One of the greatest problems affecting Westernised developed nations is the growing cost of supporting pensioners. Unless we all start putting more away for our retirement, many of us will suffer a huge drop in our standards of living when we give up work.

The following factors are combining to hit present and future pensioners hard and create the pensions crisis:

  • Lengthening life spans and falling birth rates mean more pensioners but fewer workers supporting them.
  • Sinking stock markets and falling annuity rates (the incomes we buy with our pension funds) mean that we need to save more to create a larger pension pot.
  • Many employers are closing attractive final-salary schemes and replacing them with less generous money-purchase plans.
  • During the boom years of the 1980s and 1990s, employers took advantage of rising share prices to cut their contributions to company pensions.

According to a report from Incomes Data Services (IDS), a leading pensions research company, many companies are now increasing their contributions to schemes to tackle the problem of growing shortfalls.

IDS looked at over 330 major pension schemes and discovered that employer contributions had risen to more than £6 billion from £5.3 billion a year ago. In fact, contributions were up 14.3% over one year and 25% over two.

Almost a quarter of the money recently paid in by employers is made up of "special" contributions, used to strengthen a scheme or make up deficits. This suggests that companies are being forced to make one-off payments to tackle under-performing and poorly managed schemes, while cutting regular contributions to schemes.

Even worse, despite the overall increase in payments, almost 1 in 10 employers paid nothing into their schemes last year.

It's pretty clear that many employers are expecting their staff to shoulder the burden of their pension through increased personal contribtutions. So, what can you do to confront problem pensions?

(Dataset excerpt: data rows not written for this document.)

an O vacancy near the interface of amorphous HfO2 on amorphous In2O3, 4.2 Å into the amorphous In2O3 from interface 2, at a site bonded to 4 In by r2SCAN meta-GGA (remark: one site in one model; shallow levels aren't counted; the defect moves or rebonds away from this site; a lower structure may be missing) => stable defect charge from VBM to CBM of amorphous In2O3 2 e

cubic SrLaNi4 [F-43m] was studied in r2SCAN, where its electronic density of states near the Fermi level (within about 0.2 eV) equals 0.781 states/eV per atom, its unscreened plasma energy averaged over polarisation directions equals 3.095 eV and its ρ × λ (directional average) equals 14.01 10⁻¹⁶ Ω m².
YPdCdGe2 [F222] was studied in HSE06, where its volume equals 19.4 Å³ per atom.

Calculated properties

With r²SCANh, we obtain for spinel iron orthogermanate (r2SCAN+U relaxed structure) a computed smallest valence-to-conduction band separation at the same k-point of 1.58 eV. As measured, Fe2GeO4 (Fd-3m) has an optical gap of 2.3 eV (spinel, single crystal, approximate, optical absorption edge).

The obvious answer is to put more money in by increasing your monthly contributions (or skimming off an annual bonus, overtime or other payment).

Alternatively, if you don't want to tie up your money until you retire, you could consider investing in tax-free ISAs or even property.

Whatever you do, the only way to enhance your retirement income - unless you want to delay giving up work - is to put more money away, the earlier the better.